1. The problem statement, all variables and given/known data
The magnetic field at one place on the earth’s surface is 55 μT in strength and tilted 60°
down from horizontal. A 200-turn coil having a diameter of 4.0 cm and a resistance of 2.0 Ω
is connected to a 1.0 μF capacitor rather than to a current meter. The coil is held in a
horizontal plane and the capacitor is discharged. The coil is then quickly rotated 180° so that
the side that had been facing up is now facing down. Afterward, what is the voltage across
the capacitor? [Hint: use I=dq/dt

2. Relevant equations
$$\Phi$$=ABcos$$\theta$$
Vc=Q/C
Vl=-L(di/dt)
Vc=-Vl
I=$$\Phi$$/L
$$\Phi$$=N$$\Phi$$per coil

3. The attempt at a solution
ok wat i did was find flux per coil=$$\pi$$r2Bcos$$\theta$$=3.45x10-8
then flux=3.45x10-8*200=6.9x10-6=L(di/dt)=Q/C....
but that cant be right coz i know the answer is 12V... can someone please help me, ive been on this for 4 or hours and its 3am almost... due in tomoz... plz someone help...

2. Sep 11, 2008

### fredrick08

plz somone help

3. Sep 11, 2008

### fredrick08

no help?

4. Sep 11, 2008

### alphysicist

Hi frederick08,

I don't believe this number is right; it looks like you are using the wrong angle. Since the coil is horizontal, you need to find the vertical component of the field to find the flux through the coil.

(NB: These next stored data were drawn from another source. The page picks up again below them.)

DFT results

We ran SevenNet-l3i5 (machine-learned potential) on W3Ru [Immm] and found that its lowest q = 0 optical phonon frequency ν_opt (minus sign if imaginary) is 79.67 cm⁻¹.
When ordered In0.5Ga0.5Sb [R3m] is calculated with r2SCAN meta-GGA, the lowest q = 0 optical phonon frequency ν_opt (minus sign if imaginary) is 30.75 cm⁻¹.
We ran r2SCAN meta-GGA on Al2MgSeS2Te [P1] and found that its lowest q = 0 optical phonon frequency ν_opt (minus sign if imaginary) is 79.31 cm⁻¹, its average high-frequency dielectric constant is 4.904 and its n∞ (orientational average) is 2.215.
We ran DFT (PBEsol) on YRhC2 [Amm2] (+2% uniaxial strain along [010]) and found that its lowest q = 0 optical phonon frequency ν_opt (minus sign if imaginary) is 157.7 cm⁻¹.
We ran SevenNet-l3i5 (machine-learned potential) on Zn2PdLa [R3m] and found that its lowest q = 0 optical phonon frequency ν_opt (minus sign if imaginary) is 43.16 cm⁻¹.
We ran DFT (PBEsol) on La2ZnIn3 [Cm] and found that its lowest q = 0 optical phonon frequency ν_opt (minus sign if imaginary) is 36.70 cm⁻¹, its electron-phonon coupling strength λ is 0.915 and its mean free path of electrons at room temperature is 2.030 nm.
When BiPtBaO6 [P312] (+1% uniaxial strain along [11-20], other dimensions held) is calculated with DFT (PBEsol), the lowest q = 0 optical phonon frequency ν_opt (minus sign if imaginary) is 87.14 cm⁻¹.
We ran DFT (PBEsol) on AlZnAu2Mg [P3m1] and found that its lowest q = 0 optical phonon frequency ν_opt (minus sign if imaginary) is 71.59 cm⁻¹.
When V2O [P-3m1] is calculated with DFT-LDA, the lowest q = 0 optical phonon frequency ν_opt (minus sign if imaginary) is 108.6 cm⁻¹.
We ran MACE-MPA-0 (machine-learned potential) on Ca3LiTlO4 [Cm] and found that its lowest q = 0 optical phonon frequency ν_opt (minus sign if imaginary) is 39.55 cm⁻¹.
We ran DFT (PBEsol) on Zn4HfCd [P6/mmm] and found that its lowest q = 0 optical phonon frequency ν_opt (minus sign if imaginary) is 83.86 cm⁻¹, its e-ph resistivity at room temperature (I ∥ ab) is 13.56 micro-ohm cm, its e-ph resistivity at room temperature (I ∥ c) is 9.695 micro-ohm cm, its electron-phonon coupling strength λ is 0.314 and its mean free path of electrons at room temperature is 11.15 nm.
We ran rigid-ion Morse (force field) on CuGdO2 [P63/mmc] (-3% biaxial strain in the (0001) plane, other dimensions held) (remark: doubtful: it relaxed to a cell whose proportions differ from the given one's by over 8%) and found that its lowest q = 0 optical phonon frequency ν_opt (minus sign if imaginary) is -37.21 cm⁻¹.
Computed values

## tetragonal Cd2Zr (I4/mmm)
LDA+SOC results
density of electronic states g(E) within roughly 0.2 eV on either side of the Fermi level: 0.606 states/eV per atom
average Fermi velocity: 5.639 10⁵ m/s

## trigonal Cd3SeTe2 (P-3m1)
PBEsol results
density of electronic states g(E) within roughly 0.2 eV on either side of the Fermi level: 0.348 states/eV per atom

## rhombohedral AlAgOSe (R3m)
PBE results
density of electronic states g(E) within roughly 0.2 eV on either side of the Fermi level: 0.287 states/eV per atom
average Fermi velocity: 8.496 10⁵ m/s

## Fe3Cu5 (P4mm)
PBEsol results
density of electronic states g(E) within roughly 0.2 eV on either side of the Fermi level: 0.679 states/eV per atom
DOS spin polarization near EF: -43.01 %
maximum local spin moment: 2.464 Bohr magnetons

## hexagonal zinc germanium nitride (ZnGeN2) (P-6m2)
PBE+D3(BJ) results
density of electronic states g(E) within roughly 0.2 eV on either side of the Fermi level: 0.387 states/eV per atom
average Fermi velocity: 3.182 10⁵ m/s

## Lu (P63/mmc)
PBE results
density of electronic states g(E) within roughly 0.2 eV on either side of the Fermi level: 1.733 states/eV per atom
average Fermi velocity: 2.903 10⁵ m/s

## tetragonal TiCoLa2O6 (P4/mmm)
vdW-DF results
density of electronic states g(E) within roughly 0.2 eV on either side of the Fermi level: 0.144 states/eV per atom
DOS spin polarization near EF: 18.08 %

## AgBGe (P63/mmc)
LAK results
density of electronic states g(E) within roughly 0.2 eV on either side of the Fermi level: 0.145 states/eV per atom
Calculated properties

YCoSn [Pnma], (101) surface; RPBE (remark: on (101), N next to Y, H to Co and Y); dissociation barrier of adsorbed NH₃ (RPBE) 0.69 eV; RPBE transition-state energy for NH₃ dissociation -0.053 eV; final-state energy E_FS for NH₃ dissociation (adjacent fragments, RPBE) -1.14 eV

When Br replacing I (2-fold site) in a sheet of ScOI (with 25% bromine) is calculated with r²SCAN+SOC (remark: doubtful), the VBM depth below vacuum is 6.00 eV.

We ran GGA-PBEsol on the monoclinic InGaAl3Sb5 (010) surface [Cm] (d_slab = 4.4 Å) and found that its VBM depth below vacuum is 5.04 eV.

When Se replacing Br (next to 2 Lu) in a sheet of LuScS2Br2 (site fraction 1/12) is calculated with GGA-PBEsol, the VBM depth below vacuum is 6.47 eV.

We ran LDA on the (110) surface of pyrite-type PbO2 [Pa-3] (3.8 Å film) and found that its VBM depth below vacuum is 7.63 eV.

When an ultrathin sheet of trigonal Ag2TeI6 [P-31m] (4L) is calculated with HISS+SOC, the VBM depth below vacuum is 6.53 eV.

We ran r²SCAN+D3(BJ) on an ultrathin sheet of monoclinic LuSbI6 [C2] (1 layer thick) and found that its VBM depth below vacuum is 6.43 eV.

When the tetragonal Mg2AgAlS4 (100) surface [I-42m] (d_slab = 5.7 Å) is calculated with r²SCAN, the VBM depth below vacuum is 6.35 eV.

We ran MS1 on the (010) surface of Hg2ZnSeTe2 [Cm] (8.8 Å film) and found that its VBM depth below vacuum is 5.23 eV.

Crystal & Symmetry & Method & ħω_max [meV] \\
\hline
LuB2C2 & P4/mbm & r²SCAN & 170 \\
Cu₄PtZr & F-43m & r²SCAN & 43 \\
{"compound": "rock-salt tin telluride", "space_group": "Fm-3m, No. 225", "system": "+2% biaxial strain in the (110) plane, other dimensions held", "method": "PBE+SOC", "ΔE vs. the undeformed cell [meV/atom]": 7.475, "direction-averaged in-plane stress σip (positive for tension) [GPa]": 1.674}
{"compound": "zirconium nitride bromide (ZrNBr)", "system": "nanosheet", "method": "optB88-vdW", "EA [eV]": 4.76}
{"compound": "NbWS4", "system": "nanosheet", "method": "GGA-PBE", "electronic DOS in a window of about ±0.2 eV centered on the Fermi energy [states/eV per atom]": 0.448}
{"compound": "AlB2-type MgB2", "space_group": "P6/mmm", "method": "r²SCAN", "volume per atom [Å^3/atom]": 9.5, "lab value": "volume 9.68 Å³/atom (diffraction)"}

First-principles data

LDA gives trigonal intermetallic Ba2SrHg3 (space group P-3m1) (remark: doubtful: it includes the strain energy of another functional's geometry) a SrHg–BaHg mixing energy (Pm-3m endmembers as reference) of 4.567 meV/atom.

rubidium zirconium tin telluride (Rb$_{2}$ZrSnTe$_{4}$) (space group C2/c, No. 15)
functional: TASK
theoretical E$_{g}$: 1.9 eV

InTiTaO6 (space group P42nm)
functional: hybrid DFT (HSE06)
theoretical E$_{g}$: 3.9 eV

SrGeF$_{4}$ (space group P4/nmm, No. 129)
functional: DD-r²SCANH with spin-orbit coupling
theoretical E$_{g}$: 7.2 eV

KNaTiO3 (space group I4mm)
functional: DFT (r2SCAN)
theoretical E$_{g}$: 2.4 eV

calcium imide (CaNH) (space group R3m, No. 160)
functional: hybrid DFT (HSE06)
theoretical E$_{g}$: 3.1 eV

strontium gallium tin oxide (SrGa$_{2}$SnO$_{6}$) (space group C2/m, No. 12)
functional: hybrid DFT (HSE06)
theoretical E$_{g}$: 4.9 eV

ordered K$_{1.5}$Na$_{0.5}$PO$_{3}$F (space group P$\bar{3}$m1, No. 164)
functional: hybrid DFT (HSE06)
theoretical E$_{g}$: 6.6 eV

rubidium platinum sulfide (RbPt$_{2}$S$_{3}$) (space group R$\bar{3}$m, No. 166)
functional: hybrid DFT (HSE06)
theoretical E$_{g}$: 2.2 eV

lithium hafnium bromide (Li$_{2}$HfBr$_{6}$) (space group C2/m, No. 12)
functional: DD-r²SCANH with spin-orbit coupling
theoretical E$_{g}$: 5.2 eV

potassium zinc tin selenide (K$_{2}$ZnSn$_{2}$Se$_{6}$) (space group P4/ncc, No. 130)
functional: hybrid DFT (HSE06)
theoretical E$_{g}$: 2.5 eV
lab value: K2ZnSn2Se6 (tetragonal): band gap = 1.71 eV

VTa$_{2}$SiC (space group Cmcm, No. 63)
functional: DFT (r2SCAN)
theoretical E$_{g}$: 0.0 eV

BiSbO2I2 (space group Cm)
functional: hybrid DFT (HSE06)
theoretical E$_{g}$: 2.2 eV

First-principles data

HSE06 on r2SCAN geometries gives an In atom (bonded to 6 O at 2.09 to 2.37 Å) in InGaZnO4 (amorphous) (quenched, defect-free, sample ID 4) (remark: such values missed their lab check, which had only other elements; a learned potential made the glass) a QCC C_Q for In-115 of 242 MHz.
PBE predicts that GaHgInTe4 (No. 82) (+0.75% isotropic strain within the (001) plane) has a lattice parameter a of 6.463 Å, a c-axis length of 12.11 Å, a crystallographic density D_x of 5.880 g/cm^3, a mean nearest-neighbour (NN) spacing of 2.731 Å, a shortest Ga nearest-neighbour distance of 2.676 Å and a longest Ga bond length in the first coordination shell of 2.676 Å.
RPBE gives cubic BaZrO3 (Pm-3m) (-2% uniaxial strain along [111]) a computed minimum direct energy gap of 3.226 eV. Measurements on unstrained BaZrO3 (cubic perovskite, Pm-3m) find a smallest direct gap of 4.86 eV (UV-visible transmittance).
PBEsol gives Lu2CoTiO6 (Fm-3m) an electronic density of states at the Fermi level N(E_F) of 0.235 states/eV per atom, a spin polarization near the Fermi level of 84.35 % and a largest local spin magnetic moment μ_spin of 0.735 μ_B.
r2SCAN+D3(BJ) gives Mo3NbS8 (No. 187) a DOS near E_F (about ±0.4 eV) of 0.194 states/eV per atom.
LDA gives Heusler GeMnNi2 (No. 225) (at 5 GPa) a net magnetic moment μ of 0.90 μ_B/atom.
PBEsol gives IrMoO9W (No. 99) (at 3 GPa) an atomic volume of 13.2 Å³/atom.
LDA (VWN) gives S3Se3Sn2Ti (No. 156) (remark: doubtful) a DOS near E_F (about ±0.2 eV) of 0.115 states/eV per atom.
AM05 predicts that Ge has a DOS near E_F (about ±0.2 eV) of 0.015 states/eV per atom, a Voigt–Reuss–Hill shear modulus of 49.88 GPa, an E_Hill of 121.3 GPa, an elastic stiffness coefficient c44 of 62.40 GPa, an aggregate shear-wave velocity V_S of 3.117 km/s and a Debye temperature derived from elastic moduli of 358.4 K. When Ge (Fd-3m) is measured, the shear modulus is 54.5 GPa (isotropic aggregate from single-crystal elastic constants), the Young's modulus is 129 GPa, the C44 is 68.3 GPa (single crystal, 300 K), the transverse speed of sound is 3.1 km/s (293 K) and the Debye temperature is 360 K (approximate value).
Computed values

[DFT (PBEsol)] (0001)-oriented β-Si3N4 with 6.0 NH2 and 6.0 NH surface species per nm², band of the N-H stretch of hydrogen-bonded NH bonded to two Si (one mode per cell) at the reacting site after the step N-H* + SiMe3(NMe2) → N-SiMe2(NMe2)* + CH4, 1.5 nm² per periodic cell (remark: such values missed their lab check in r2SCAN+rVV10; the product may have lower forms): harmonic wavenumber = 3123 1/cm
[rev-vdW-DF2] H-passivated Si(100)-2×1 surface made up of H–Si–Si–H dimers, band of the bend of SiH bonded to three Si (10 modes per cell) at the reacting site before the step Si-H* + MoCl5 → Si-MoCl4* + HCl, 1.2 nm² per periodic cell: intensity-weighted mean harmonic frequency = 595 1/cm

Calculated properties

| Compound | Case | Functional | Nearest-neighbour B–Mo distance, charge state 0 [angstrom] | Boron displacement from the lattice site in the 0 charge state [angstrom] |
|---|---|---|---|---|
| 2H-MoS₂ | B on the S site | DD-RSH-CAM | 2.08 | 0.62 |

When a (11-20) slab of Al3NiPt (~8 Å thick, outermost Al replaced by Ru) is calculated with DFT (PBE), the vacuum work function is 4.85 eV.
We ran DFT (PBEsol) on the bcc Fe (110) surface (film 13.8 angstroms in thickness) and found that its vacuum work function is 4.96 eV. Experiment gives the (110) surface of Fe (Im-3m) a work function of 5.05 eV (bcc, single crystal, (110) face).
Computed values

Task: estimate the r2SCAN result for amorphous Sn–Si–Zn–O (27.1 at.% Sn, 4.5 at.% Si, 2.7 at.% Zn and 65.8 at.% O) (remark: a learned potential made the glass).
Answer: static relative permittivity ε$_{r}$ 13.672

Calculated properties

| Compound | System | Functional | Remark | Energy change on moving the solute from a substitutional site in bulk NiSi to the segregation site [eV] |
|---|---|---|---|---|
| Ru substituting for Si at the (110) twin boundary in MnP-type NiSi | substituting on the most compressed Si site, one solute atom per 0.68 nm² | r2SCAN | not checked against measurements | -1.20 |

Simulation summary

Q: What does DFT (r2SCAN) give for an O atom (bonded to 3 In and 1 Zn; 3.13 Å from the defect) at an O vacancy (charge +2; the missing O was bonded to 2 In and 2 Zn; nearest metals Zn at 1.9 Å, Zn at 2.3 Å, In at 2.3 Å, In at 3.0 Å and Zn at 3.3 Å) in low-density non-crystalline InGaZnO<sub>4</sub> (mass density 4.75 g/cm³) (remark: not checked against measurements; a learned potential made the glass; the structure isn't a minimum in HSE06; includes a lasting rearrangement of the glass; without the cell's charged background, about 0.2 eV higher per unit of positive charge; with the core hole its sign may differ)?
A: The initial-state O 1s binding-energy shift (relative to its element's mean in the defect-free film) is 0.98 eV and the initial-state O 1s binding-energy shift (relative to the same atom without the defect) is 0.11 eV.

Computed values

HSE06@PBE run on Ga2AlSb2As (space group Cm) finished: calculated E_gap = 0.71 eV
DFT-PBEsol run on SnSi2Ge3 (space group P3m1), (11-20) surface, 8.1 Å film, hydrogen-capped finished: excess energy per unit surface area vs. the bulk and free H2 molecules = 0.210 J/m2
PBE+rVV10L run on MoNiSi (space group #216), (110) slab, 9.9 Å slab finished: calculated E_gap = 0.00 eV
DFT-PBE run on Co2NiSi6 (space group #164), (11-20) slab, 5.7 Å slab finished: specific surface energy = 1.61 J/m2
DFT (r2SCAN) run on InGaAsBi (space group R3m), (11-20) surface, 8.8 Å film finished: EA = 3.82 eV
EAM (force field) run on FeNi (space group #187), (11-20) slab, 5.0 Å slab finished: specific surface energy = 1.82 J/m2
DFT (r2SCAN) run on Ga3Al2P5 (space group R3m), (11-20) surface, 3.9 Å film finished: ionization energy = 5.98 eV
SevenNet-0 (machine-learned potential) run on AgMg2 (space group #139) (remark: without LO-TO splitting) finished: maximum zone-center phonon frequency (no LO-TO splitting) = 233 cm^-1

Al4AsSb3 (I-42m)
functional: HSE06
calculated largest energy gap near the Fermi level: 1.664 eV
calculated HOMO-LUMO gap: 1.664 eV

Ge3Si (#51)
functional: HSE06
calculated largest energy gap near the Fermi level: 0.890 eV
calculated HOMO-LUMO gap: 0.890 eV

Ga3Al2B10P15 (P1), close pair
functional: LDA
calculated largest energy gap near the Fermi level: 0.645 eV
calculated HOMO-LUMO gap: 0.645 eV

Sr3NBi (#194)
functional: HSE06
calculated largest energy gap near the Fermi level: 0.845 eV
calculated HOMO-LUMO gap: 0.845 eV
measured: Sr3NBi (Pm-3m): band gap 0.89 eV (powder, diffuse reflectance)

Multiplying by 200 is right; once you find the correct flux per coil this will give you the total flux passing through the coil. (However the result will not equal L(di/dt) or Q/C.)

But you still have more to do. Remember that the magnitude of the induced emf in terms of average values is

$${\cal E}=\frac{\Delta\Phi}{\Delta t}$$

(it's the magnitude because I've dropped the minus sign). So $${\cal E}$$ is the induced emf in volts.

So first you you need the change in the flux $\Delta\Phi$. You have already found the initial flux $\Phi$, so what is $\Delta\Phi$ in this problem (since the coil is flipping over)?

You can use Ohm's law to replace the ${\cal E}$, and also use the hint given in the problem (in terms of averaged values it would be

$$I=\frac{\Delta Q}{\Delta t}$$

You have already shown that you know you are looking for the quantity $Q/C$, so you should be able to get the answer.